I want time to work on my book so badly I keep threatening to cut and run.
“Maybe I’ll just get in the car and drive north until I run out of Canada,” I say to my bestie."
“Dude, that would take weeks, maybe months…largest land mass in the world and all that, right?”
I’m craving time to just be in my next book. I need dozens of blocks of six hours and I don’t have them readily at hand. Who ever does.
The conundrum of writing…we crave the time to pour out what we’re channeling but we know from exerpeince that we would waste that time wiping down the baseboards or picking paint splatters from the windows if we had it. Amiright?
I toggle between … I should take a month off and I should commit to squeezing my memoir into the cracks around my client’s projects.
I’ve done the calculations to the penny of how much money I would need to disappear, as in off-grid cabin in the woods disappear (think Beautiful Ugly by Alice Feeney except less Scottish and less diabolical). I try inventing lines to refuse new clients, but no one would believe any of my excuses (I have the anti-poker face and can’t lie in writing) and I don’t want to tempt fate with a health scare or family emergency.
I’m scared sh#tless that the book will pass me by. That what seems like mint quality ideas will seep out of. my pores in my sleep.
When I DO get to the page, outlining chapters in by book proposal, I’m scared sh#tless my agent will say he doesn’t think he can sell it.
I’ve been coaching writers for 15 years. I know this…more of us are writing while scared sh#tless than are writing with calm collectedness. I’m in a club with my companions.
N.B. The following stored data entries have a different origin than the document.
| crystal | system | functional | remark | result |
|---|---|---|---|---|
| the reaction W(CH3)4* → W(CH3)3* + CH3* on Si-terminated tetragonal WSi2(112) | - | r2SCAN+rVV10//rev-vdW-DF2 | this method puts whole depositions too far uphill | reaction energy E_rxn, non-interacting separate adsorbates -1.14 eV |
| a-InGaO (In:Ga = 1:5) | Ga atom (neighbours O at 1.88, 1.90 and 1.92 Å; nearest metal Ga at 3.08 Å; 1.9 Å from the defect) with the most spin in its sphere at an O vacancy holding one H (charge 0; as H on metal; the missing O was bonded to 1 In and 3 Ga; nearest metals Ga at 1.9 Å, Ga at 2.1 Å, In at 2.3 Å, Ga at 2.3 Å and In at 3.5 Å) | LAK on r2SCAN geometries | a learned potential made the glass; it may ionize in a larger cell; this form is never the stable one in HSE06 | s-channel spin population in the atom's projector augmented-wave sphere 0.168 electrons; p-electron spin moment of the atom within its PAW sphere 0.098 electrons; atomic d spin population ρ_d within the PAW radius 0.007 electrons |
Calculated properties

r2SCAN+rVV10 predicts that Sr3GeO (100) with a cubic HfO2 (110) overlayer has a W_sep of 1.22 J/m^2, a d_min (film–substrate) of 2.46 Å and an interfacial dipole of 0.182 eV.
r2SCAN+rVV10 with HSE06 band edges gives a film of Cu (111) on BaWO4 (101) an n-type barrier height of 3.08 eV.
DFT results

Ce2Ni2Al3Si5 in Cm, No. 8 by OFR2 (remark: doubtful: the average over energy may be far from the value at the Fermi level itself, and can even change the other way) → density of states within about 0.4 eV of the Fermi energy 0.924 states/eV per atom
BaVF6 in R-3m, No. 166 by HISS → theoretical E_g 4.72 eV
Zn3PbSe4 in Pm-3m by HISS → theoretical E_g 0.00 eV
zinc-blende AlN, palladium-for-aluminum substitution, 1 in 27 by r²SCAN+rVV10 → energy of substitution 7.24 eV
Tl3In3Ga2C6 in Pm, No. 6 by HSE06 → theoretical E_g 0.00 eV
K3MoO3F3 in R3, No. 146, tantalum-for-molybdenum substitution, 14.3% Ta by HSE06 → unit-cell edge length a 6.260 Å, cell length c 15.52 Å, ⟨d_NN⟩ (dopant site, 3-fold coordination) 1.860 Å, ΔV/V (per-atom volumes) 0.516 %
stannite Ag2ZnSnS4 by r²SCANh → theoretical widest gap in the density of states around E_F 1.284 eV, theoretical HOMO-LUMO gap 1.284 eV
NiBi2(110) in Pa-3, No. 205, 6.9 Å film by r²SCAN+rVV10 → density of states within about 0.4 eV of the Fermi energy 0.495 states/eV per atom
Mn4AlSnC2 in P-6m2, No. 187 by BLYP (remark: not the ground state) → density of states within about 0.4 eV of the Fermi energy 0.668 states/eV per atom, DOS spin polarization near E_F -33.39 %, max. atomic spin moment m_s 2.354 μB
InCrBF6 in P1, No. 1, oxygen-for-fluorine substitution (site 4 of 6), 16.7% O by PBEsol+DMFT → largest long-lived d-shell local moment in the paramagnetic state 3.250 μB, maximum equal-time d-shell moment 3.380 μB
Heusler MnCo2Si in Fm-3m, No. 225 by PBEsol+DMFT → largest long-lived d-shell local moment in the paramagnetic state 3.275 μB, maximum equal-time d-shell moment 3.480 μB
LiInSi2O6 clinopyroxene, tin-for-indium substitution, 1 in 4 by PBEsol → energy of substitution 1.57 eV
L12 Pt3Sn in Pm-3m, Al substituting for Pt, 1 in 24 by r2SCAN → density of states within about 0.4 eV of the Fermi energy 0.347 states/eV per atom
TlCrOsO6(11-20) in P312, No. 149, 7.6 Å film by PBEsol → max. atomic spin moment m_s 1.150 μB
CdZnS2 in P-4m2, (100) surface, 13.8 Å film by PBEsol → electron affinity χ 4.26 eV
Ca2LaZn3(110) in P4/mmm, No. 123, 10.2 Å film by BEEF-vdW → work function 3.14 eV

Calculated properties

HSE predicts that Cd3ZnSeTe3 in Cm has a computed smallest direct gap of 1.288 eV and a hole mass (harmonic mean over directions) of 0.240 m_e.

DFT-LDA predicts that SrMgPtGe2 in I-4m2 (+1.5% biaxial strain in the (001) plane) has a density of states within about 0.2 eV of the Fermi level of 0.367 states/eV per atom.

GGA-PBEsol gives tetragonal BeCN2 in I-4m2 a shear modulus (Hill average) of 35.56 GPa, a Young's modulus (Hill average) of 97.34 GPa, an elastic constant C11 of 212.7 GPa, an elastic constant C12 of 8.84 GPa and an elastic constant C13 of 84.81 GPa.

In the lab, AgAlS2 (chalcopyrite, I-42d) shows a density of 3.94 g/cm³. r²SCAN predicts that monoclinic silver aluminum sulfide in C2/c has a density of 3.929 g/cm³, a mean distance to the nearest neighbour of 2.380 Å, a lattice constant a of 8.605 Å, a lattice constant b of 9.117 Å, a lattice constant c of 5.827 Å and a β of the conventional cell of 132.6 °.

GGA-PBEsol gives orthorhombic Ca2GaPdRh in Imm2 an elastic Debye temperature of 287.8 K.

GGA-PBEsol gives trigonal AlAu2InZn in P3m1 a lowest optical phonon at the zone centre (negative if imaginary) of 45.03 cm⁻¹.

OFR2 predicts that cubic AuCs2F6K in Fm-3m (remark: doubtful: a missing or small moment may come from starting with too little spin, or none) has a density of states within about 0.2 eV of the Fermi level of 1.034 states/eV per atom.

HSE predicts that Cs2InScS4 in P-3m1 (on the lattice of Rb2InScS4) has a computed band gap of 2.83 eV.

rev-vdW-DF2 gives tetragonal CuNi2Si in I4/mmm a formation energy of -0.34 eV/atom.

r2SCAN+D4 predicts that GaInO3 II (uniaxially strained by -0.75% along [11-20]) has an energy relative to the unstrained cell of 0.395 meV/atom and a uniaxial stress, positive in tension of -1.480 GPa.

MACE-MPA-0+D3(BJ) (machine-learned potential) gives monoclinic AgAlS2SnTe2 in C2 a volume of 27.6 Å³/atom.

r²SCAN predicts that TiAgZn2 in Fm-3m has a density of 7.848 g/cm³, a mean distance to the nearest neighbour of 2.700 Å, a lattice constant a of 6.236 Å and a mean distance from the Ti site to its 8 nearest neighbours of 2.700 Å.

compound; space group; system; method; computed minimum vertical band gap [eV]; expt.
PtSnTe; Pca2_1; -; HSEsol; 0.372; -
InAl3P2As2; Cm; (010)-oriented surface, film thickness 10.0 Å; N12-SX; 1.875; -
Ti2PdS6; P-1; -; HSE06+D3; 1.322; -
BeCdSe2; Pna2_1; (100)-oriented surface, film thickness 13.5 Å; HSE06; 2.881; -
KNaPH; P3m1; (11-20)-oriented surface, film thickness 14.9 Å; HISS; 1.942; -
AsP; P2_1/m; 2D sheet, 2-layer; vdW-DF2; 1.239; bulk P0.5As0.5 (alloy, Cmce): band gap = 0.26 eV (absorption edge from polarised infrared reflection)
Ga2SSeTe; Cm; (010) surface, 5.8 Å film; HSE06; 2.720; -
Cu2CdSiS4; I-42m; -; WC; 0.915; Cu2CdSiS4 (orthorhombic, Pmn21): band gap = 2.45 eV
HgInPSe; R3m; (11-20)-oriented surface, film thickness 6.3 Å; r2SCAN+SOC; 1.326; -
Ga5P2As2Sb; C2; -; LDA; 0.709; -
Hf3ZrS8; R-3m; sheet, 2 layers; HSE06+D3; 1.938; -
W3MoS4Te4; Cm; -; GLLB-SC; 1.640; -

## Rb3Na6SbAs2O12 in I222
GGA-PBEsol results
ΔE_mix vs. I-42m RbNa2SbO4 and I-42m RbNa2AsO4: 3.154 meV per atom

## rubidium cadmium tin chloride Rb2CdSnCl6 in R-3, (10-10) slab, 4.4 Å slab
DFT-LDA results
calculated E_gap: 3.6 eV

## Cd4Zn4S5Te3 in P3m1, neutral Zn vacancy (next to 3 S and 1 Te), 48-atom cell, from the pure elements
GGA-PBEsol results
E_f: 2.6 eV

## tungsten gallium silicide W2GaSi3 in P4mm, neutral missing Si atom (next to 4 Ga, 1 Si and 5 W), 24 atoms per supercell
r²SCAN results
average outward relaxation of the first-neighbor shell around the defect: -0.009 angstrom
maximum host-atom displacement: 0.114 angstrom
Simulation summary

1. europium(II) iodide (100) (No. 62), 12.1 Å thick film: HISS ionization energy 6.36 eV
2. NiAgF2 (11-20) (No. 166), 5.8 Å thick film: HSE06 ionization energy 3.84 eV
3. MgMnF4 (110) (No. 15), 9.2 Å thick film: WC ionization energy 5.34 eV
4. Hf2N2Se (Immm), (100) surface, 3.6 Å film: PBEsol ionization energy 5.06 eV
5. MgZn2S2Se (Imm2), (010) surface, 11.8 Å film: HSEsol ionization energy 6.65 eV
6. Al2NP (010) (No. 8), 8.7 Å thick film: LDA ionization energy 5.45 eV
7. Lu2S2Te (Immm), (010) surface, 13.1 Å film: PBEsol ionization energy 5.38 eV
8. In3AlO6 (11-20) (No. 187), 5.1 Å thick film: HSE06 ionization energy 6.72 eV
9. titanium orthosilicate (010) (No. 65), 6.3 Å thick film: r2SCAN ionization energy 8.06 eV
10. TiSn2S6 (No. 162), 2D sheet, 2-layer-thick film: r²SCAN+D3(BJ) ionization energy 7.08 eV
11. GaAl4As5 (I-4m2), (100) surface, 6.0 Å film: r2SCAN ionization energy 5.57 eV
12. CdHg4SSe4 (Imm2), (010) surface, 8.6 Å film: LDA ionization energy 5.56 eV
13. CaSn2Te3 (P-3m1), (10-10) surface, 15.4 Å film: HSE06 ionization energy 5.04 eV
14. Tl2ReCl2Br4 (110) (No. 12), 11.5 Å thick film: r2SCAN (remark: not the ground state) ionization energy 6.11 eV
15. ScHfTaO6 (100) (No. 102), 9.6 Å thick film: LDA ionization energy 7.87 eV
16. ZrSnO4 (110) (No. 15), 9.2 Å thick film: HISS ionization energy 7.67 eV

With WC, we obtain for MnP-type PtSi (at 6 GPa) an average DOS within approximately ±0.2 eV of the Fermi level of 0.226 states/eV per atom.

Calculations on LaRh5 in P6/mmm (on the lattice of LaCo5) with DFT-LDA yield an average DOS within approximately ±0.2 eV of the Fermi level of 0.910 states/eV per atom.

With DFT (PBEsol), we obtain for InGaO3 in R-3 (remark: doubtful: it includes the strain energy of another functional's geometry) an E_f of -1.8 eV per atom.

Experimentally, ZnTe (zinc blende, F-43m) has a highest zone-centre phonon of 177 cm⁻¹ (single crystal, 300 K, off-resonance Raman). With DFT (PBE), we obtain for ZnTe in P63mc (remark: without LO-TO splitting) an ω_max(Γ) of 200 cm⁻¹.

Experimentally, TiN (Fm-3m) has a volume of 9.49 Å³/atom (diffraction). With WC, we obtain for TiN (titanium nitride) a V/N of 9 Å³/atom.

With DFT-LDA, we obtain for rhombohedral BiCoO3 (bismuth cobalt oxide) in R3c (+1% biaxial strain in the (0001) plane) (remark: doubtful: the average over energy may be far from the value at the Fermi level itself, and can even change the other way) an average DOS within approximately ±0.2 eV of the Fermi level of 0.345 states/eV per atom.

With PBE+D3(BJ), we obtain for WMoS2Se2 in Pm (-1% biaxial strain in the (001) plane) a longest S–X distance (X = first-shell neighbor) of 2.401 Å and a strain along the (001) plane normal of 0.375 %.

Calculations on Y4InN5 in R-3m with r2SCAN meta-GGA yield a directionally averaged hole effective mass (harmonic mean) of 0.473 m_e.

Calculations on tetragonal W2CuAl5 intermetallic in P4/mmm (+0.8% biaxial strain in the (110) plane) with PET-MAD-S 1.6 (machine-learned potential) yield a V/N of 15 Å³/atom.

With DFT (PBE), we obtain for B1 VC (remark: without LO-TO splitting) an ω_max(Γ) of 544 cm⁻¹.

Calculations on tetragonal Ga2Al3As5 (gallium aluminum arsenide) in I-4m2 (-1.6% biaxial strain in the (001) plane) with r²SCAN+D3(BJ) yield a directionally averaged hole effective mass (harmonic mean) of 0.222 m_e, an elastic strain energy of 4.566 meV atom⁻¹ and a mean biaxial stress (tension positive) of -2.170 GPa.

Calculations on Pb2AlNbO6 in P4/mmm with DFT (PBE) yield a D_calc of 8.355 g/cc, a mean distance to the closest neighbouring atom of 2.107 Å, a lattice parameter along the a axis of 3.984 Å, a unit-cell parameter c of 7.891 Å and a mean bond length between the Pb site and its 12 nearest neighbours of 2.815 Å.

Computed values

GGA-PBE run on Pb2SSe (R3m) finished: volume per atom = 37.2 Å³/atom
DFT-LDA run on Cs4PbSnSe6 (Cm) finished: CBM effective mass = 0.39 m_0
GGA-PBEsol run on σ-Ni₂P₂O₇ (P2₁/c, #14), +1% biaxial strain in the (001) plane (remark: not the ground state) finished: longest O–neighbour distance in the first coordination sphere = 1.566 Å, perpendicular strain ε⊥ along the (001) normal = -1.009 %
GGA-PBEsol run on NbNaSe₃ (R3c, #161) finished: volume per atom = 24.0 Å³/atom
rSCAN run on VHfW₂S₈ (Pmm2, #25) finished: calculated electronic band gap = 0.00 eV
GGA-PBE run on MoSnTe₄, two-dimensional structure finished: DOS within ~0.2 eV of EF = 0.719 states/eV per atom
GGA-PBE run on AlBiO₃ (P4mm, #99), on the lattice of BiFeO3 finished: calculated electronic band gap = 1.72 eV
PET-OMat-S (machine-learned potential) run on vacancy-ordered double perovskite PtK₂I₆ (Fm3̄m, #225) finished: formation energy = -0.89 eV per atom
PET-OMat-S (machine-learned potential) run on PdAs₂ (Pa3̄, #205) finished: volume per atom = 18.7 Å³/atom; vs lab value: volume 17.87 Å³/atom (diffraction)
GGA-PBE run on 4H-SiC (remark: without LO-TO splitting) finished: maximum zone-center phonon frequency (no LO-TO splitting) = 896 cm^-1; vs lab value: SiC (3C (zinc blende), F-43m): highest zone-centre phonon 797.5 cm⁻¹ (292 K, FTIR reflectance)
MACE-MPA-0 (machine-learned potential) run on Al₃Ga₂InSb₆ (Pm, #6) finished: lowest zone-center optical phonon frequency (negative if imaginary) = 40.18 cm^-1
DFT-LDA run on TiIn₂ZnN₄ (P6̄m2, #187) finished: CBM effective mass = 0.09 m_0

Calculated properties

[RPBE ΔSCF on r2SCAN+rVV10 geometries] Ru(0001) (clean surface), surface Ru atom (bonded to H and 9 Ru, and to Si of the adsorbate; 0.1 Å above the adsorbate-free surface's top heavy atom) beside reacted SiH(NMe2)3 (split into C6H18N3Si (on Ru) and H (on Ru)), areal coverage of 0.99 per square nanometer (remark: its lab check passed, but had no case like this; other products may be lower): Ru 3d5/2 binding energy (referenced to the Fermi level, calibrated to one measured line) = 279.68 eV, XPS chemical shift of Ru 3d5/2 from the substrate component = -0.32 eV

{"compound": "monoclinic C₁₄H₁₃NO", "space_group": "#7", "method": "r2SCAN+SOC", "energy separation of the spin-split valence bands [meV]": 0.00, "conduction band spin-splitting energy [meV]": 0.00}
{"compound": "triclinic C₁₃H₉ClN₄OS", "space_group": "#2", "method": "r2SCAN+SOC", "energy separation of the spin-split valence bands [meV]": 0.00, "valence-band spin-splitting constant [eV Å]": 0.00, "conduction band spin-splitting energy [meV]": 0.00, "k-linear conduction-band spin-splitting coefficient [eV Å]": 0.00}
{"compound": "monoclinic ordered Sb₂Se₁.₅S₁.₅", "space_group": "#11", "method": "r2SCAN+SOC", "energy separation of the spin-split valence bands [meV]": 0.00, "valence-band spin-splitting constant [eV Å]": 0.00, "conduction band spin-splitting energy [meV]": 0.00, "k-linear conduction-band spin-splitting coefficient [eV Å]": 0.00}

Our friend Elizabeth Gilbert wrote in Big Magic that, “Ideas are driven by a single impulse: to be made manifest. And the only way an idea can be made manifest in our world is through collaboration with a human partner.”
Human, I am.
Scared sh#tless, I remain.
Trusting the nervous energy of creativity to take me deeper just because I was willing to say it out loud. Thanks for listening.
I feel this… a lot. Thanks for sharing your process
Sounds familiar. I feel that writing communities, where you show up regularly online (or in person) to write alongside others, can be effective at combatting fear and allocating time to spend on your work.